The experimental results consistently demonstrate the superior performance of MOC-RVQ over conventional methods such as BPG or JPEG, and achieves comparable performance to an analog JSCC scheme, while needing only one-sixth of the channel bandwidth ratio (CBR) and being directly compatible with digital transmission systems.

Abstract

Vector quantization-based image semantic communication systems have successfully boosted transmission efficiency, but face challenges with conflicting requirements between codebook design and digital constellation modulation. Traditional codebooks need wide index ranges, while modulation favors few discrete states.
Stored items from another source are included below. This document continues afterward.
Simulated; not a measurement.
{"formula": "Zn2NiWO6", "space_group": "P2_1/c", "property": "electric field gradients and quadrupole couplings", "method": {"name": "r²SCAN+U (U = 2.4 eV on Ni and 3 eV on W)", "program": "our DFT code", "known_error": "In our tests on 74 crystals, none a known magnet or with a U, 83 quadrupole couplings lay typically 10% from the measured ones, but small ones can be far off, and in four salts with nearly degenerate d orbitals Fe's Mössbauer splittings were mostly 1.6 to 3 times too large."}, "notes": ["The gradients are for atoms at rest. Vzz is the tensor's principal value of largest size. A coupling is the size of eQVzz/h, for the isotope's tabulated quadrupole moment Q (Stone, IAEA, INDC(NDS)-0833, 2021). A site's number counts its element's sites in the structure's order.", "Spin–orbit coupling is left out, which can move the gradients at and beside W. In our tests it moved some heavy elements' by next to nothing, and Bi's in Bi₂Se₃ by over half.", "The gradient at Ni is less sure than the known error says. In our repeats of gradients over 0.3 × 10²¹ V/m² that passed our other checks, our DFT code's and VASP's sizes differed by over a quarter at 17 of 48 sites of Ni and 12 of 44 of Ir, against 4% of all others.", "We haven't compared a gradient at W with measurement, so the known error doesn't cover it.", "The gradients are those of the magnetic state, whose order, uneven filling of the orbitals or slight distortion can give a site a gradient or an asymmetry that the structure's symmetry forbids. Where it makes a site's atoms differ, the largest is given. An NQR line leaves out the hyperfine field of that order, which would split it.", "The remaining notes are on the crystal's structure and ground state.", "In our tests on oxides of divalent Mn or Ni, the gap in r²SCAN with a U was mostly too narrow, by up to 1.8 eV.", "r²SCAN+U can choose the wrong magnetic order, or give one to a crystal that really has none."], "values": {"sites": {"Zn": {"Vzz_1e21_V_per_m2": -4.48, "asymmetry": 0.36, "Vzz_axis": "at 40° to its shortest bond (to O)", "isotope": "67Zn", "quadrupole_coupling_size_MHz": 13.2, "highest_NQR_line_MHz": 3.87}, "Ni": {"Vzz_1e21_V_per_m2": -4.82, "asymmetry": 0.14, "isotope": "61Ni", "quadrupole_coupling_size_MHz": 18.9, "highest_NQR_line_MHz": 9.48}, "W": {"Vzz_1e21_V_per_m2": 23.9, "asymmetry": 0.3}, "O1": {"Vzz_1e21_V_per_m2": -3.09, "asymmetry": 0.12, "isotope": "17O", "quadrupole_coupling_size_MHz": 1.91, "highest_NQR_line_MHz": 0.572}, "O2": {"Vzz_1e21_V_per_m2": -2.57, "asymmetry": 0.19, "isotope": "17O", "quadrupole_coupling_size_MHz": 1.59, "highest_NQR_line_MHz": 0.473}, "O3": {"Vzz_1e21_V_per_m2": -3.15, "asymmetry": 0.55, "isotope": "17O", "quadrupole_coupling_size_MHz": 1.95, "highest_NQR_line_MHz": 0.556}}}, "structure": {"cell": {"a": 5.164, "b": 5.19, "c": 9.149, "beta": 123.45}, "sites": [["Zn", "4e", 0.2331, 0.0324, 0.7426], ["Ni", "2a", 0, 0, 0], ["W", "2d", 0.5, 0, 0.5], ["O", "4e", 0.1456, 0.0846, 0.2624], ["O", "4e", 0.236, 0.6687, 0.0545], ["O", "4e", 0.4218, 0.1869, 0.0777]], "relaxed_in": "r²SCAN+U (U = 2.4 eV on Ni and 3 eV on W)", "starting_structure": "a calculated one from the Materials Project"}, "ground_state": {"method": "r²SCAN+U", "program": "our DFT code", "energy_above_hull_meV_per_atom": 87, "magnetic_order": "antiferromagnetic"}, "run_times": {"this_property": ["Our DFT code, r²SCAN+U single point with electric field gradients (40 atoms, 96 k-points, spin-polarised): 63 s on 16 vCPUs (AMD EPYC)."]}}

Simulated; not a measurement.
{"formula": "PbC2O4·2H2O", "space_group": "Pnma", "property": "band gap under pressure", "method": {"name": "r²SCAN+rVV10, from cells of slightly less and more volume with the shape and atoms relaxed, at 0 K", "program": "dft", "known_error": "In our tests of r²SCAN on nine mostly stiff crystals without moments, the gap's dE/d ln V was on average 1.0 eV from the measured one and its dE/dP 7 meV per GPa, though a soft crystal's error per GPa can be many times that."}, "notes": ["The slopes leave out spin–orbit coupling, which can change them.", "The remaining notes are on the crystal's structure and ground state.", "The gap in r²SCAN+rVV10 is typically 20 to 30% too narrow, by our tests."], "caution": "Some of these results are doubtful; see the notes after them.", "structure": {"cell": {"a": 9.454, "b": 7.719, "c": 7.426}, "sites": [["Pb", "4c", 0.099, 0.25, 0.0443], ["H", "8d", 0.1034, 0.6515, 0.672], ["H", "8d", 0.1645, 0.1494, 0.4564], ["C", "8d", 0.1304, 0.6493, 0.2744], ["O", "4c", 0.1154, 0.25, 0.5052], ["O", "4c", 0.3627, 0.25, 0.2405], ["O", "8d", 0.0486, 0.5746, 0.1655], ["O", "8d", 0.2105, 0.5737, 0.3833]], "relaxed_in": "r²SCAN+rVV10", "starting_structure": "a calculated one from the Materials Project"}, "values": {"gap_slope_with_pressure_meV_per_GPa": -120, "gap_slope_with_log_volume_eV": 3.72, "least_direct_gap_slope_with_log_volume_eV": 3.12, "hydrostatic_bulk_modulus_GPa": 31.1}, "ground_state": {"method": "r²SCAN+rVV10", "program": "dft", "energy_above_hull_meV_per_atom": 55, "band_gap_eV": 3.28, "band_gap_with_spin_orbit_eV": 3.23, "magnetic_order": "none"}, "notes_on_the_results": {"notes": ["With 2% less and more volume (steps of 0.02 in ln V), and the shape and atoms relaxed, the pressure changes by +0.63 and −0.62 GPa, which is a bulk modulus of 31.1 GPa. Each 1% of volume changes a by −0.36%, b by 0.18% and c by 1.17%.", "The r²SCAN+rVV10 gap changes by −76 meV when squeezed and by +73 meV when stretched, so dE/d ln V is 3.72 eV and dE/dP is −119.5 meV per GPa.", "The least direct gap changes by −65 meV when squeezed and by +60 meV when stretched, so its dE/d ln V is 3.12 eV and its dE/dP is −100.4 meV per GPa.", "A small strain leads to a lower energy, so the structure may be unstable, and these results are for it with its symmetry kept."]}, "run_times": {"this_property": ["r²SCAN+rVV10 relaxation in a fixed cell, 8 runs (52 atoms, 72 k-points): from 16 s (1 step) to 49 s (8 steps) on 16 vCPUs (AMD EPYC), summing to 4.6 min.", "r²SCAN+rVV10 single point with band energies, 3 runs (52 atoms, bands at 35 k-points): from 15 s to 16 s (both of those: 3×3×3 k-mesh) on 16 vCPUs (AMD EPYC), summing to 47 s.", "Together these used 86 vCPU-minutes."]}}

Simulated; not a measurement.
{"formula": "W3Te2Se4", "space_group": "P3m1", "property": "effective masses", "method": {"name": "r²SCAN+rVV10 without spin–orbit coupling or phonons, as the bare bands' conductivity masses, averaged over each edge's carriers at 300 K", "program": "The DFT code and BoltzTraP2 26.3.1", "known_error": "In our tests against HSE06 with spin–orbit coupling, r²SCAN's mean masses were 8% off for the electrons of 12 semiconductors and 13% off for the holes of nine, which were mostly too light."}, "notes": ["A carrier's mass is the harmonic mean over directions.", "The distance to the next band is the least at one k-point, among the states within 0.1 eV of the edge.", "Spin–orbit coupling on its heavy atoms can change the masses markedly.", "Values are capped at 50 mₑ. A heavier mass is only rough, and the interpolation's noise can make it far too light.", "The remaining notes are on the crystal's structure and ground state.", "Without spin–orbit coupling, a narrow gap in r²SCAN+rVV10 of a compound of Sb, Te, Hg or Tl can be too wide as well as too narrow.", "With spin–orbit coupling a gap in r²SCAN+rVV10 is usually too narrow, so it needn't be nearer the real one than the gap without."], "values": {"electron_mass_mₑ": 0.48, "electron_masses_by_direction_mₑ": {"in the ab plane": 0.32, "along c": "over 50"}, "electron_density_of_states_mass_mₑ": 1.8, "effective_density_of_conduction_states_at_300_K_per_cm3": 6.1e+19, "conduction_bottom_at": "K", "distance_to_the_next_conduction_band_eV": 0.0, "hole_mass_mₑ": 0.88, "hole_masses_by_direction_mₑ": {"in the ab plane": 0.59, "along c": "over 50"}, "hole_density_of_states_mass_mₑ": 1.7, "effective_density_of_valence_states_at_300_K_per_cm3": 5.6e+19, "valence_top_at": "H", "distance_to_the_next_valence_band_eV": 0.61}, "structure": {"cell": {"a": 3.373, "c": 20.928}, "sites": [["W", "1a", 0, 0, 0], ["W", "1a", 0, 0, 0.3598], ["W", "1b", "1/3", "2/3", 0.6708], ["Te", "1b", "1/3", "2/3", 0.0892], ["Te", "1b", "1/3", "2/3", 0.9108], ["Se", "1a", 0, 0, 0.5925], ["Se", "1a", 0, 0, 0.7492], ["Se", "1b", "1/3", "2/3", 0.2814], ["Se", "1b", "1/3", "2/3", 0.4381]], "relaxed_in": "r²SCAN+rVV10", "starting_structure": "a calculated one from the Alexandria database"}, "ground_state": {"method": "r²SCAN+rVV10", "program": "dft", "energy_above_hull_meV_per_atom": 50, "magnetic_order": "none"}, "notes_on_the_results": {"notes": ["The conduction band comes within 0.02 eV of its bottom at H too.", "Electrons, whose edge lies at K: 0.32 mₑ in the ab plane and over 340 along c, with a harmonic mean of 0.48. Their band comes within 0.02 eV of that edge at H, where the gap counts as direct. Their density-of-states mass, with all bands and valleys, is 1.80 mₑ. Two bands meet at the edge, to within 5 meV.", "Holes, whose edge lies at H: 0.59 mₑ in the ab plane and 800 along c, with a harmonic mean of 0.88. Their density-of-states mass, with all bands and valleys, is 1.71 mₑ. At the edge's own wavevector, the next band lies 0.61 eV lower. Among the states within 0.1 eV of the edge, that vertical distance is no smaller."]}, "run_times": {"this_property": ["r²SCAN+rVV10 single point with band energies, 3 runs (9 atoms, 98 k-points): from 12 s (bands at 1 k-point) to 21 s (bands at 38 k-points) on 4 vCPUs (AMD EPYC), summing to 53 s.", "r²SCAN+rVV10 single point with band energies, 4 runs (9 atoms, 98 k-points): from 16 s (bands at 175 k-points) to 30 s (bands at 320 k-points) on 16 vCPUs (AMD EPYC), summing to 82 s.", "BoltzTraP2, band interpolation and Boltzmann transport (9 atoms, 4 bands, 355 irreducible k-points): 17 s on 4 vCPUs (AMD EPYC).", "Together these used 27 vCPU-minutes."]}}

To address this, we propose a multilevel generative semantic communication system with a two-stage training framework. In the first stage, we train a high-quality codebook, using a multi-head octonary codebook (MOC) to compress the index range. In addition, a residual vector quantization (RVQ) mechanism is also integrated for effective multilevel communication. In the second stage, a noise reduction block (NRB) based on Swin Transformer is introduced, coupled with the multilevel codebook from the first stage, serving as a high-quality semantic knowledge base (SKB) for generative feature restoration. Finally, to simulate modern image transmission scenarios, we employ a diverse collection of high-resolution 2K images as the test set. The experimental results consistently demonstrate the superior performance of MOC-RVQ over conventional methods such as BPG or JPEG. Additionally, MOC-RVQ achieves comparable performance to an analog JSCC scheme, while needing only one-sixth of the channel bandwidth ratio (CBR) and being directly compatible with digital transmission systems.

Figures (5)

• Figure 1: An essential structure for VQ-based semantic communication with the presence of a stochastic physical channel.
• Figure 2: Left: The proposed two-stage framework. In Stage 1, we initially pretrain MOC-RVQ and other model components to generate compact representation of high-resolution image. Then the noise reduction block (NRB) is finetuned in Stage 2 to achieve feature restoration. Right: The architecture of the proposed MOC and MOC-RVQ. In MOC, each residual feature $\mathbf{r}_{d-1}$ is first divided into several heads, then the 8-state codebooks are employed to quantize each head feature, and finally these features are concatenated together to form a single quantized feature. In MOC-RVQ, feature are recursive quantized by MOCs to produce residual features and the corresponding code indices. Note that the output of MOC-RVQ is a summation over all quantized features $\mathbf{e}^{(d)}_{\mathbf{s}_d}$.
• Figure 3: Experimental comparison using PSNR, SSIM, and LPIPS metrics over AWGN channels with SNR from -5 to 30. L1 to L4 correspond to different quantization levels of MOC-RVQ, with L1 as a baseline for the VQGAN-based variant. JSCC-96 is an analog baseline, with a CBR six times higher than L4, and requires analog modulation or full-resolution constellation, which hinders compatibility with current digital communication systems.
• Figure 4: Ablation study to comprehend the influence of our proposed noise reduction block (NRB) and codebook reordering (CR) algorithm. Note that all experiments are conducted under L4 transmission, and 'w/o' denotes 'without'. There are clear gaps between different setting, which verifies the effectiveness of the proposed NRB and CR designs.
• Figure 5: Visualization of removing both the NRB and CR across varying channel conditions. Even in poor channel quality (SNR=0), our full model impressively reconstruct images with clear meaning, demonstrating the robustness of VQ-based semantic communication systems with the assistance of NRB and CR.